Usually, evaluation assumes use of the model.output() method, which essentially returns an INDArray detached from the workspace. In the case of regular evaluations during training, it might be better to use the built-in methods for evaluation. For example:

Evaluation eval = new Evaluation(outputNum);
ROC roceval = new ROC(outputNum);
model.doEvaluation(iteratorTest, eval, roceval);

This piece of code will run a single cycle over iteratorTest, and it will update both (or less/more if required by your needs) IEvaluation implementations without any additional INDArray allocation.

Workspace Destruction

There are also some situations, say, where you're short on RAM, and might want do release all workspaces created out of your control; e.g. during evaluation or training.
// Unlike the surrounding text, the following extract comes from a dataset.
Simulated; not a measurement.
{"formula": "TaRh2Te6", "space_group": "C2/m", "property": "optical response and colour of a metal", "method": {"name": "r²SCAN+rVV10", "program": "dft", "known_error": "In our tests on 21 metals, its reflectance near 633 nm missed the measured one by 4 percentage points in the median, but by 19 to 28 in copper, TiN and AuAl₂, and in an earlier test by 38 in VN."}, "notes": ["The spectrum is that of independent particles, without local fields or spin–orbit coupling. The free electrons' damping isn't calculated, but taken as 0.1 eV. The transitions between bands are smeared by 0.1 eV, and their lifetimes, which would smooth peaks and dips, are left out.", "A reflectance is a flat surface's at normal incidence, and the colour is that of its mirror reflection in daylight. They and ε are means over polarisations. The film is free-standing and has that mean ε, and the sunlight is AM1.5G. The sphere is far smaller than the wavelength, and a value for a range is a mean over photon energy.", "The lowest plasmon is taken as the first energy at which ε₁ rises through zero with an ε₂ under 2, or under 5 if that zero is sharp. The strongest peak of energy loss can lie far higher. Over 8 eV ε₁ often grazes zero, so the plasmon can be many eV wide, and another zero could have counted. Its energy hasn't been tested against measurement."], "values": {"unscreened_plasma_energy_of_free_electrons_eV": 3.0, "least_unscreened_plasma_energy_over_polarisations_eV": 2.37, "polarisation_of_plasmon_and_onset": "in the direction in which the crystal conducts best", "lowest_plasmon_eV": 18.65, "interband_onset_eV": null, "reflectance_percent": {"450 nm": 48, "550 nm": 47, "633 nm": 49, "650 nm": 49}, "permittivity_at_633_nm": {"ε1": 3.7, "ε2": 17}, "interband_ε2": {"0.5 eV": 56, "0.75 eV": 37, "1 eV": 26, "1.25 eV": 22, "1.5 eV": 19, "2 eV": 17, "3 eV": 12, "5 eV": 6.7}, "colour_CIELAB": {"L*": 75, "a*": 1, "b*": 0, "C*": 1}, "sunlight_absorbed_by_an_opaque_piece_percent": 48, "daylight_through_a_10_nm_film_percent": 27, "width_of_hyperbolic_range_eV": 0.0, "absorption_of_a_small_sphere_in_water_um2_per_um3": {"400 to 700 nm": 16, "700 to 1350 nm": 6.0}, "mean_interband_ε2_from_800_to_2500_nm": 30}, "structure": {"cell": {"a": 20.283, "b": 3.89, "c": 5.744, "beta": 90.89}, "sites": [["Rh", "4i", 0.3368, 0, 0.4777], ["Ta", "2a", 0, 0, 0], ["Te", "4i", 0.1202, 0, 0.7953], ["Te", "4i", 0.217, 0, 0.2748], ["Te", "4i", 0.4515, 0, 0.7002]], "relaxed_in": "r²SCAN+rVV10", "starting_structure": "a calculated one from the Open Quantum Materials Database"}, "ground_state": {"method": "r²SCAN+rVV10", "program": "dft", "energy_above_hull_meV_per_atom": 79, "magnetic_order": "none"}, "notes_on_the_results": {"notes": ["The free electrons' plasma energy is 3.00 eV (3.9 at 17° from a, 2.5 along b and 2.4 at 16° from c). The plasmon is given for light polarised in the direction in which the crystal conducts best. That polarisation's ε₁ first rises through zero at 1.84 eV, but with an ε₂ of 17 that is too damped to count as a plasmon. The lowest zero that is sharp, or has little loss, is the plasmon at 18.65 eV.", "For light polarised in the direction in which the crystal conducts best, the ε₂ of the transitions between bands is already over 1 at 0.3 eV, the lowest energy that is looked at, so no onset is given. A clear window, in which it stays under 1 just above the plasmon, is looked for only where the plasmon lies under 5 eV.", "At 633 nm, by axis, ε is −1.4 + 16i at 33° from a, 2.9 + 19i at 34° from c and 9.6 + 17i along b. Depending on the polarisation, the reflectance runs from 46 to 51%, a contrast of 6 points by the unrounded values.", "The absorption of a small sphere of it in water has no strong, clear peak between 0.5 and 5 eV, but rises to 69 μm² per μm³ by 5 eV. The sphere's plasmon needs ε₁ near −3.5 and a small ε₂.", "From 0.3 eV, the lowest energy that is looked at, to 2.26 eV, ε₁ is negative for one polarisation and positive for another, and that is the widest of several such stretches. But to count as hyperbolic it has to be larger in size than ε₂ in both, and no such range is 0.05 eV wide. Within that stretch it comes nearest at 0.39 eV, where ε is −48 + 92i at 26° from a and 25 + 63i at 25° from c."]}, "run_times": {"this_property": ["r²SCAN+rVV10 single point with independent-particle optics (9 atoms, 288 k-points, 144-point k-mesh for the optics, 150 bands, k·p interpolation between the k-points): 42 s on 16 vCPUs (AMD EPYC)."]}}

That could be done like so: Nd4j.getWorkspaceManager().destroyAllWorkspacesForCurrentThread();

This method will destroy all workspaces that were created within the calling thread. If you've created workspaces in some external threads on your own, you can use the same method in that thread, after the workspaces are no longer needed.

Workspace Exceptions

If workspaces are used incorrectly (such as a bug in a custom layer or data pipeline, for example), you may see an error message such as:

org.nd4j.linalg.exception.ND4JIllegalStateException: Op [set] Y argument uses leaked workspace pointer from workspace [LOOP_EXTERNAL]
For more details, see the ND4J User Guide: nd4j.org/userguide#workspaces-panic

DL4J's LayerWorkspaceMgr

DL4J's Layer API includes the concept of a "layer workspace manager".

The idea with this class is that it allows us to easily and precisely control the location of a given array, given different possible configurations for the workspaces. For example, the activations out of a layer may be placed in one workspace during inference, and another during training; this is for performance reasons. However, with the LayerWorkspaceMgr design, implementers of layers don't need to worry about this.

What does this mean in practice? Usually it's quite simple...

When returning activations (activate(boolean training, LayerWorkspaceMgr workspaceMgr) method), make sure the returned array is defined in ArrayType.ACTIVATIONS (i.e., use LayerWorkspaceMgr.create(ArrayType.ACTIVATIONS, ...) or similar)
When returning activation gradients (backpropGradient(INDArray epsilon, LayerWorkspaceMgr workspaceMgr)), similarly return an array defined in ArrayType.ACTIVATION_GRAD

You can also leverage an array defined in any workspace to the appropriate workspace using, for example, LayerWorkspaceMgr.leverageTo(ArrayType.ACTIVATIONS, myArray)

Note that if you are not implementing a custom layer (and instead just want to perform forward pass for a layer outside of a MultiLayerNetwork/ComputationGraph) you can use LayerWorkspaceMgr.noWorkspaces().